As for the Polo, the current five model line-up remains as is with outputs of 70kW/175Nm from the 1.0 TSI for the unbadged base model and Life, and 85kW/200Nm for the R-Line and Life fitted with the seven-speed DSG.

Although more powerful in Europe where it makes 152kW/320Nm due to emissions regulations, the 2.0 TSI in the Polo GTI makes an unchanged 147kW/320Nm Volkswagen claims is anything but lacking in comparison to the example sold on the Old Continent.

The drive

The wet and windy weather that prevailed throughout the two days didn’t impact much on the Polos and while the trip from Kariega to Port Alfred didn’t change our thoughts on the standard Polo Life driven last year, a swap to the Vivo was more significant.

Opting for the black pack, priced at an additional R8 900 on the 1.6 Comfortline and Highline, brings not only black accents, but also a sport suspension that drops the ride height by 15 mm.

Facelift Polo Vivo GT driven
Polo GT benefitted from a small mid-life revision in February this year.

On the less than well surfaced routes around Grahamstown and Alexandria, the Vivo’s ride teetered on the harsh side and without the same supple damping and comfort as the Polo Life initially driven.  

While likely to have the opposite effect without, the rest is typical Polo with impressive (for the segment) built quality and a neat overall design that has aged well.

Facelift Polo Vivo GT driven
GT rides as standard on 17-inch Mirabeau alloy wheels.
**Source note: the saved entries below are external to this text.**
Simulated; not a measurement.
{"formula": "La3Ga2AlO9", "space_group": "P-3m1", "property": "Seebeck coefficient against doping and temperature", "of": {"carriers": "holes"}, "method": {"name": "Boltzmann equation at a constant relaxation time, on HSE06's bands with spin–orbit coupling, as our own script fitted them to its levels and r²SCAN's", "program": "The DFT code and BoltzTraP2 26.3.1", "known_error": "In our only tests with gaps over 1 eV in r²SCAN, on three oxides and TiCoSb, whose gaps reach 2.2 eV, it fell short of all 14 measured coefficients, typically by a third."}, "notes": ["BoltzTraP2 interpolated the bands from 284 k-points that symmetry leaves distinct, and misses further points near the edges by about 4 meV.", "Each mass is that of one parabolic band with as many holes and the same conductivity or Seebeck coefficient.", "The values without an axis are for grains of all orientations side by side.", "While one sign of carrier conducts, the coefficient depends on how the relaxation time changes with energy, and not on its length. The second set of values has scattering in proportion to the density of states, which in doped crystals missed measurements by more, nearly always falling short, and sometimes had the wrong sign.", "Doping only moves the Fermi level in the static crystal's bands, which is crude at 10²¹ per cm³. Phonon drag and polarons are left out, and whether the crystal can be so doped or so heated isn't calculated.", "The remaining notes are on the crystal's structure and ground state.", "The gap in r²SCAN is typically 20 to 30% too narrow, by our tests."], "caution": "Some of these results are doubtful; see the notes after them.", "structure": {"cell": {"a": 5.44, "c": 6.664}, "sites": [["La", "1a", 0, 0, 0], ["La", "2d", "1/3", "2/3", 0.3326], ["Ga", "2d", "1/3", "2/3", 0.8289], ["Al", "1b", 0, 0, 0.5], ["O", "3e", 0.5, 0, 0], ["O", "6i", 0.1635, 0.8365, 0.6626]], "relaxed_in": "r²SCAN", "starting_structure": "a calculated one from the Alexandria database"}, "values": {"net_doping_per_cm3": [1e+18, 1e+19, 1e+20, 1e+21], "seebeck_coefficient_microvolt_per_K": {"300 K": [726, 528, 334, 161], "600 K": [831, 633, 435, 244], "900 K": [884, 686, 487, 292]}, "seebeck_coefficient_with_scattering_by_density_of_states_microvolt_per_K": {"300 K": [619, 422, 235, 90], "600 K": [749, 551, 355, 174], "900 K": [823, 625, 428, 238]}, "seebeck_coefficient_by_axis_microvolt_per_K": {"a": {"300 K": [726, 528, 334, 162], "600 K": [833, 635, 438, 246], "900 K": [886, 687, 489, 294]}, "c": {"300 K": [725, 527, 333, 158], "600 K": [827, 628, 431, 240], "900 K": [880, 681, 483, 288]}}, "conductivity_over_relaxation_time_1e18_per_ohm_m_s": {"300 K": [0.018, 0.17, 1.7, 16], "600 K": [0.014, 0.14, 1.4, 13], "900 K": [0.012, 0.12, 1.2, 12]}, "conductivity_over_relaxation_time_by_axis_1e18_per_ohm_m_s": {"a": {"300 K": [0.018, 0.18, 1.7, 16], "600 K": [0.014, 0.14, 1.4, 14], "900 K": [0.012, 0.12, 1.2, 12]}, "c": {"300 K": [0.017, 0.17, 1.7, 16], "600 K": [0.014, 0.14, 1.4, 13], "900 K": [0.011, 0.11, 1.1, 11]}}, "fermi_level_below_the_valence_band_top_eV": {"300 K": [-0.14, -0.08, -0.02, 0.06], "600 K": [-0.36, -0.24, -0.12, 0.01], "900 K": [-0.6, -0.42, -0.24, -0.06]}, "conductivity_mass_in_electron_masses": {"300 K": [1.6, 1.6, 1.6, 1.7], "600 K": [2.0, 2.0, 2.0, 2.1], "900 K": [2.3, 2.3, 2.3, 2.4]}, "seebeck_mass_in_electron_masses": {"300 K": [6.0, 6.1, 6.2, 6.7], "600 K": [6.8, 6.8, 6.9, 7.0], "900 K": [6.8, 6.9, 6.9, 6.9]}, "highest_power_factor_over_relaxation_time_1e10_W_per_m_K2_s": {"300 K": 42, "600 K": 80, "900 K": 100}, "doping_at_that_power_factor_per_cm3": {"300 K": 1e+21, "600 K": 1e+21, "900 K": 1e+21}, "seebeck_coefficient_at_that_power_factor_microvolt_per_K": {"300 K": 161, "600 K": 244, "900 K": 292}, "gap_of_these_bands_eV": 4.75}, "ground_state": {"method": "r²SCAN", "program": "dft", "energy_above_hull_meV_per_atom": 27, "magnetic_order": "none"}, "notes_on_the_results": {"notes": ["The bands are r²SCAN's, corrected by a fit to HSE06's own levels at 42 k-points. Near the edges the fit misses a point that is left out of it by about 4 meV, on average.", "The bands have a gap of 4.75 eV, against a gap of 3.92 eV in r²SCAN with spin–orbit coupling. HSE06 places f bands only roughly, so these results would be unreliable if the narrow f bands of La lay near a band edge, which this calculation doesn't tell.", "Within 0.3 eV of their top, the valence bands have maxima at A (one valley, shared by 2 bands), at A (one valley, 0.02 eV lower), at K (2 valleys, 0.07 eV lower), at Γ (one valley, 0.19 eV lower) and further off at other points. Valleys with a barrier of under 15 meV between them count as one.", "The highest power factor is sought among the dopings of 10¹⁷ to 10²¹ per cm³ that give the coefficient the carriers' own sign, and leave the Fermi level within 0.5 eV of the gap. At 300, 600 and 900 K it is still rising at one of those limits."]}, "run_times": {"this_property": ["r²SCAN+SOC single point with band energies, 8 runs (15 atoms, 72 k-points): from 5 s (bands at 11 k-points) to 35 s (bands at 100 k-points) on 16 vCPUs, summing to 2.9 min.", "Gaussian-process model of a hybrid's correction to the bands, 3 runs: 1 to 2 s each on 4 vCPUs (AMD EPYC), summing to 5 s.", "HSE06+SOC single point with band energies, 2 runs (15 atoms, 18 k-points, light settings): 3.6 min (bands at 16 k-points) and 4.0 min (bands at 20 k-points) on 16 vCPUs (Intel Xeon).", "BoltzTraP2, band interpolation and Boltzmann transport (15 atoms, 14 bands, 284 irreducible k-points): 4 s on 4 vCPUs (AMD EPYC).", "BoltzTraP2, band interpolation and search for valleys (15 atoms, 14 bands, 284 irreducible k-points): 2 s on 4 vCPUs (AMD EPYC).", "Together these used 2.8 vCPU-hours."]}}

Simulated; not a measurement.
{"formula": "Ag2SiS3", "space_group": "P2_1/c", "property": "infrared spectrum", "method": {"name": "r²SCAN, from the harmonic vibrations at Γ and the Born charges", "program": "dft", "known_error": "In our tests of r²SCAN on 200 measured infrared and Raman lines of 41 crystals, half of the frequencies were within 1.6% and nine in ten within 7%, soft ones worst, but no intensity was compared with a measurement."}, "notes": ["By symmetry, the optical modes are 18Ag + 18Bg, seen in Raman spectra alone; and 17Au + 16Bu, seen in infrared spectra alone.", "The lines are at their harmonic, transverse frequencies. Stability away from Γ wasn't calculated. Only some are described one by one, mostly the strongest. Intensities are areas, averaged over directions and for a mole of the formula as it's written. A relative one has the largest as 100. Brackets give the direction of the field that is absorbed. Only the main shares of the kinetic energy are given. A line with no motion named may still stretch bonds.", "The remaining notes are on the crystal's structure and ground state.", "r²SCAN puts Cu's and Ag's filled d levels too high, so such a compound's gap is typically 0.6 to 1.1 eV too narrow, and can close."], "caution": "The crystal's structure or ground state is in some doubt; see the notes after the results.", "structure": {"cell": {"a": 6.642, "b": 6.657, "c": 13.241, "beta": 118.19}, "sites": [["Ag", "4e", 0.0089, 0.1092, 0.3931], ["Ag", "4e", 0.2559, 0.5299, 0.7522], ["Si", "4e", 0.3447, 0.6547, 0.4995], ["S", "4e", 0.0589, 0.7499, 0.3485], ["S", "4e", 0.3478, 0.1705, 0.0199], ["S", "4e", 0.391, 0.7035, 0.1501]], "relaxed_in": "r²SCAN", "starting_structure": "a calculated one from the Materials Project"}, "values": {"infrared_active_lines": 33, "strongest_line_cm-1": 551, "its_intensity_km_per_mol": 613, "total_intensity_km_per_mol": 1775, "highest_polar_longitudinal_frequency_cm-1": 592, "lines": [{"frequency_cm-1": 27, "symmetry": "Au (∥ b)", "relative_intensity": 0, "raman_active": false, "kinetic_energy": "Ag 92%"}, {"frequency_cm-1": 89, "symmetry": "Bu (⊥ b)", "relative_intensity": 6, "raman_active": false, "kinetic_energy": "Ag 48%, S 39%"}, {"frequency_cm-1": 119, "symmetry": "Bu (⊥ b)", "relative_intensity": 5, "raman_active": false, "kinetic_energy": "Ag 49%, S 38%"}, {"frequency_cm-1": 245, "symmetry": "Au (∥ b)", "relative_intensity": 6, "raman_active": false, "kinetic_energy": "S 87%", "motion": "bends Si₂S₆ groups"}, {"frequency_cm-1": 485, "symmetry": "Au (∥ b)", "relative_intensity": 61, "raman_active": false, "kinetic_energy": "Si 59%, S 41%", "motion": "stretches Si–S"}, {"frequency_cm-1": 486, "symmetry": "Bu (⊥ b)", "relative_intensity": 59, "raman_active": false, "kinetic_energy": "Si 59%, S 41%", "motion": "stretches Si–S"}, {"frequency_cm-1": 518, "symmetry": "Bu (⊥ b)", "relative_intensity": 8, "raman_active": false, "kinetic_energy": "Si 61%, S 39%", "motion": "stretches Si–S"}, {"frequency_cm-1": 518, "symmetry": "Au (∥ b)", "relative_intensity": 5, "raman_active": false, "kinetic_energy": "Si 61%, S 39%", "motion": "stretches Si–S"}, {"frequency_cm-1": 551, "symmetry": "Bu (⊥ b)", "relative_intensity": 100, "raman_active": false, "kinetic_energy": "Si 64%, S 36%", "motion": "stretches Si–S antisymmetrically"}, {"frequency_cm-1": 592, "symmetry": "Au (∥ b)", "relative_intensity": 0, "raman_active": false, "kinetic_energy": "Si 62%, S 38%", "motion": "stretches Si–S antisymmetrically"}], "all_absorbing_lines_cm-1": [27, 35, 35, 39, 44, 61, 65, 74, 78, 89, 110, 119, 121, 138, 140, 152, 157, 185, 199, 245, 248, 259, 268, 268, 270, 377, 377, 485, 486, 518, 518, 551, 592], "their_relative_intensities": [0, 1, 0, 1, 0, 2, 0, 0, 0, 6, 1, 5, 2, 4, 2, 3, 0, 0, 2, 6, 3, 3, 0, 4, 4, 4, 4, 61, 59, 8, 5, 100, 0]}, "ground_state": {"method": "r²SCAN", "program": "dft", "energy_above_hull_meV_per_atom": 3, "magnetic_order": "none"}, "notes_on_the_results": {"notes": ["The Born charges, as means over directions and each element's atoms, are 1.13 for Ag, 2.64 for Si and −1.63 for S.", "The remaining notes are on the crystal's structure and ground state.", "Learned potentials relaxed some other structures of this formula and put them higher, and DFT didn't calculate them, so one may still be lower."]}, "run_times": {"this_property": ["r²SCAN DFPT Γ-point phonons, permittivity and Born charges with their ground state (24 atoms, 36 k-points, 256-point k-mesh for the field's response in a reduced basis): 20 min on 16 vCPUs (AMD EPYC)."]}}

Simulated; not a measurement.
{"formula": "SnVSbO6", "space_group": "P4_2nm", "property": "surface energy and band edges", "of": {"face": "(0 0 1)", "terminations": ["SbO2, with VO2 at 1.53 Å beneath it as cut", "SnO2, with VO2 at 1.62 Å beneath it as cut"]}, "method": {"name": "r²SCAN+U (U = 1 eV on V) on a slab", "program": "dft"}, "notes": ["The cut breaks 9.2 Sb–O (1.99 Å) and 9.2 Sn–O (2.05 Å) bonds per nm², for the two new faces together.", "The slab's two sides differ, so its energy and stress are their means, and any pair of numbers is in the order of the terminations.", "The slab is bare and stoichiometric. A learned potential (PET-OMat) chose its cut and starting positions, from which r²SCAN+U relaxed it, with its middle held.", "The values leave out spin–orbit coupling.", "The remaining notes are on the crystal's structure and ground state.", "In our tests on oxides, the gap in r²SCAN with a U missed measured ones by 0.5 eV on average, and was about as often too wide as too narrow.", "r²SCAN+U can choose the wrong magnetic order, or give one to a crystal that really has none."], "caution": "Some of these results are doubtful; see the notes after them.", "values": {"mean_surface_energy_J_per_m2": null, "ionisation_energy_eV": null, "electron_affinity_eV": null}, "structure": {"cell": {"a": 4.664, "c": 9.41}, "sites": [["Sn", "2a", 0, 0, 0], ["V", "2a", 0, 0, 0.3321], ["Sb", "2a", 0, 0, 0.6656], ["O", "4c", 0.1899, 0.1899, 0.5017], ["O", "4c", 0.1969, 0.1969, 0.8279], ["O", "4c", 0.1989, 0.1989, 0.1678]], "relaxed_in": "r²SCAN+U (U = 1 eV on V)", "starting_structure": "a guess, made by putting other elements into another crystal's structure, and relaxing or resizing it with learned potentials", "slab": {"atoms": 108, "thickness_A": 28.2, "surface_cell": {"a": 4.66, "b": 9.33, "gamma": 90.0}}}, "ground_state": {"method": "r²SCAN+U", "program": "dft", "energy_above_hull_meV_per_atom": 0, "magnetic_order": "antiferromagnetic"}, "notes_on_the_results": {"notes": ["Those differ slightly, which adds to the error of any difference between the runs, and can by itself fail a check.", "The slab, or the cell that it's set against, may not have kept the crystal's state of spins and orbitals, since the slab has under a quarter of that cell's gap. So its figures are unreliable, and none is given as a value.", "In the slab's middle, the orbitals that have a U started from the crystal's own filling. Near its faces they went on from a thinner slab's, which had started from that too. The free atoms were slightly shaken. Some or all of the outer V ions ended in another filling than the crystal's. The outer ions' other fillings weren't searched, and one may lie lower."], "on_the_method": {"known_error": "None applies, since it gives no value."}}, "run_times": {"this_property": ["The learned potential PET-OMat, first guess at the structure, which DFT may not use (36 atoms): 9 s on 4 vCPUs (Intel Xeon).", "The learned potential PET-OMat, screening and relaxations of candidate slabs, 5 runs: from 11 s (at most 96 atoms) to 6.5 min (at most 200 atoms, 8 faces) on 16 vCPUs (Intel Xeon), summing to 12 min.", "r²SCAN+U relaxation in a fixed cell, 13 runs (spin-polarised): from 56 s (36 atoms, 45 k-points, 5 steps) to 52 min (108 atoms, 32 k-points, cell with vacuum, 13 steps) on 16 vCPUs, summing to 2.8 h.", "r²SCAN+U relaxation in a fixed cell, 3 runs (spin-polarised): from 10 min (36 atoms, 504 k-points, 6 steps) to 39 min (180 atoms, 16 k-points, cell with vacuum, 8 steps) on 32 vCPUs (Intel Xeon), summing to 66 min.", "r²SCAN+U single point, 17 runs (spin-polarised): from 24 s (36 atoms, 36 k-points) to 14 min (108 atoms, 72 k-points, cell with vacuum) on 16 vCPUs, summing to 83 min.", "r²SCAN+U single point, 5 runs (spin-polarised, cell with vacuum): from 16 min (108 atoms, 72 k-points) to 52 min (180 atoms, 36 k-points) on 32 vCPUs (Intel Xeon), summing to 2.8 h.", "r²SCAN+U single point with band energies, 2 runs (spin-polarised): 29 s (36 atoms, 45 k-points, bands at 1 k-point) and 19 min (216 atoms, 6 k-points, bands at 14 k-points, cell with vacuum) on 16 vCPUs (AMD EPYC).", "HSE06 single point with band energies (36 atoms, 45 k-points, bands at 2 k-points, spin-polarised): 3.4 min on 32 vCPUs (Intel Xeon).", "HSE06 single point, 2 runs (spin-polarised, cell with vacuum): 5.2 h (72 atoms, 15 k-points) and 5.2 h (144 atoms, 2 k-points) on 32 vCPUs (Intel Xeon).", "HSE06 single point, unfinished (72 atoms, 15 k-points, spin-polarised, cell with vacuum): 15 h on 16 vCPUs (Intel Xeon).", "r²SCAN+U single point (180 atoms, 6 k-points, spin-polarised, cell with vacuum): 32 min on 32 vCPUs (AMD EPYC).", "HSE06 single point, out of memory (108 atoms, 6 k-points, spin-polarised, cell with vacuum): 93 s on 32 vCPUs (Intel Xeon).", "Together these used 792 vCPU-hours.", "These runs were for 4 cuts of its faces together."]}}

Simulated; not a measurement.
{"formula": "BiMnVO5", "space_group": "P-1", "property": "magnetic ordering temperature, exchange couplings and magnons", "method": {"name": "r²SCAN+U (U = 1.7 eV on Mn and 1 eV on V) fit to collinear orders' energies, with a classical Monte Carlo", "program": "The DFT code and UppASD 6.0.2", "known_error": "On oxides and fluorides with a U it was mostly too low, and came within a quarter of the measured ordering temperature for 7 of 9 in our first test but only 1 of 11 in a second, where it gave 0.1 to 2 times the measured one, and it was far too high for a ferromagnetic iodide."}, "notes": ["The couplings are from the energies of collinear orders, with the relaxed crystal held. 20 runs were made, in cells of up to 64 atoms. The k-meshes have 12 to 24 points.", "The magnons are from linear spin-wave theory without anisotropy.", "The Curie–Weiss temperature is much rougher than an ordering temperature, and can have the wrong sign where couplings compete.", "A coupling's neighbours are the number of such pairs that an atom of its first site has, on average.", "With the same couplings, quantum spins S would have mean-field and Curie–Weiss temperatures (S + 1)/S times as large as these classical ones.", "With a U the couplings and magnons may still be too strong. Classical spins order too low, which can hide that in the temperature.", "An element's sites are numbered as they come in the structure.", "The values leave out spin–orbit coupling.", "The remaining notes are on the crystal's structure and ground state.", "In our tests on oxides, the gap in r²SCAN with a U missed measured ones by 0.5 eV on average, and was about as often too wide as too narrow.", "r²SCAN+U can choose the wrong magnetic order, or give one to a crystal that really has none."], "caution": "The crystal's structure or ground state is in some doubt; see the notes after the results.", "values": {"neel_temperature_K": 34, "mean_field_temperature_K": 67, "curie_weiss_temperature_K": -18, "model_keeps_the_order": true, "magnon_bandwidth_meV": 9.4, "fastest_magnon_speed_km_per_s": 2.6, "slowest_magnon_speed_km_per_s": 0.45, "mean_spins_with_what_they_induce_μB": {"Mn1": 5.0, "Mn2": 5.0}, "chief_couplings": [{"pair": "Mn1–Mn2", "distance_Å": 3.62, "neighbours": 2, "spins": "opposed", "J_meV": -6.62}, {"pair": "Mn1–Mn2", "distance_Å": 6.06, "neighbours": 2, "spins": "parallel", "J_meV": 0.69}, {"pair": "Mn1–Mn2", "distance_Å": 6.26, "neighbours": 2, "spins": "opposed", "J_meV": 0.41}, {"pair": "Mn1–Mn2", "distance_Å": 6.35, "neighbours": 2, "spins": "parallel", "J_meV": 1.51}, {"pair": "Mn1–Mn1", "distance_Å": 5.81, "neighbours": 2, "spins": "parallel", "J_meV": 1.6}, {"pair": "Mn2–Mn2", "distance_Å": 5.81, "neighbours": 2, "spins": "parallel", "J_meV": 0.17}, {"pair": "Mn2–Mn2", "distance_Å": 6.08, "neighbours": 2, "spins": "opposed", "J_meV": 1.41}, {"pair": "Mn2–Mn2", "distance_Å": 6.94, "neighbours": 2, "spins": "opposed", "J_meV": 0.26}]}, "measured": ["Measured: Néel temperature 11.5 K (roughly, by magnetic susceptibility and heat capacity)."], "structure": {"cell": {"a": 5.806, "b": 6.078, "c": 7.246, "alpha": 107.65, "beta": 100.42, "gamma": 108.58}, "sites": [["Bi", "2i", 0.3047, 0.7054, 0.2455], ["Mn", "1a", 0, 0, 0], ["Mn", "1b", 0, 0, 0.5], ["V", "2i", 0.3159, 0.6629, 0.73], ["O", "2i", 0.056, 0.6416, 0.8271], ["O", "2i", 0.072, 0.8959, 0.2351], ["O", "2i", 0.2798, 0.3748, 0.5847], ["O", "2i", 0.3275, 0.8502, 0.5774], ["O", "2i", 0.4162, 0.2194, 0.0751]], "relaxed_in": "r²SCAN+U (U = 1.7 eV on Mn and 1 eV on V)", "starting_structure": "a calculated one from the Alexandria database"}, "ground_state": {"method": "r²SCAN+U", "program": "dft", "energy_above_hull_meV_per_atom": 34, "magnetic_order": "antiferromagnetic"}, "notes_on_the_results": {"notes": ["They are fitted to E = −Σ J e·e over pairs of unit vectors, so a positive J favours parallel spins. There are 12 couplings, out to 7.2 Å, which take in those of longer bonds. Of the couplings, 4 are too small to tell from none, and taken as none. The fit misses the energies by 0.11 meV per spin, where those energies span 17 meV per spin.", "All of one atom's couplings add up to: Mn1 +20.0, Mn2 +13.8 meV. In such a sum each counts as positive where it favours this order. In the model, parallel spins lie 11 meV per spin above this order, with the structure held.", "In the model this order is stable against every small turn, so no spiral, canting or other order lies lower.", "The remaining notes are on the crystal's structure and ground state.", "The crystal's relaxation began in space group C2/c with 16 atoms in the primitive cell, and didn't keep that symmetry.", "The crystal lies 34 meV per atom above another structure of this formula, one from the Materials Project in space group P-1 too but with its atoms arranged differently."]}, "run_times": {"this_property": ["r²SCAN+U single point, 20 runs (spin-polarised): from 10 s (32 atoms, 24 k-points) to 1.9 min (64 atoms, 12 k-points) on 16 vCPUs, summing to 9.5 min.", "UppASD, classical Heisenberg Monte Carlo temperature scan with the model's ground state and spin waves (4 spins and 24 couplings per cell, supercells of some thousands of spins): 21 s on 16 vCPUs (AMD EPYC).", "Together these used 2.6 vCPU-hours."]}}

Unsurprisingly, the hillier sections required rowing of the manual ‘box to keep momentum going, though, anything but a chore as the setup is slick with a precise feel through the five ratios.

On the other side of the coin, the Polo Sedan is opulent on the space front and as a result of its country of origin, smooth sailing with a ride that absorbs bumps with laudable acclaim.

Facelift Polo Vivo GT driven
Interior has switched from blue to red accents.

In fact, bar the interior colour, the biggest downturn is the erratic shifting of the Tiptronic ‘box, which can be negated using either the gear lever or paddle shifters.

Unsurprisingly, the Polo Vivo GT was the main attraction as it exhibited a feel akin to that of the original Golf GTI.

Facelift Polo Vivo GT driven
GT means 81kW/200Nm from the 1.0 TSI engine.

Subtly sporty outside and inside, the lowered suspension is more sorted than on the Vivo black and the powertrain lively that makes the Polo Vivo GT feels faster than it actually is.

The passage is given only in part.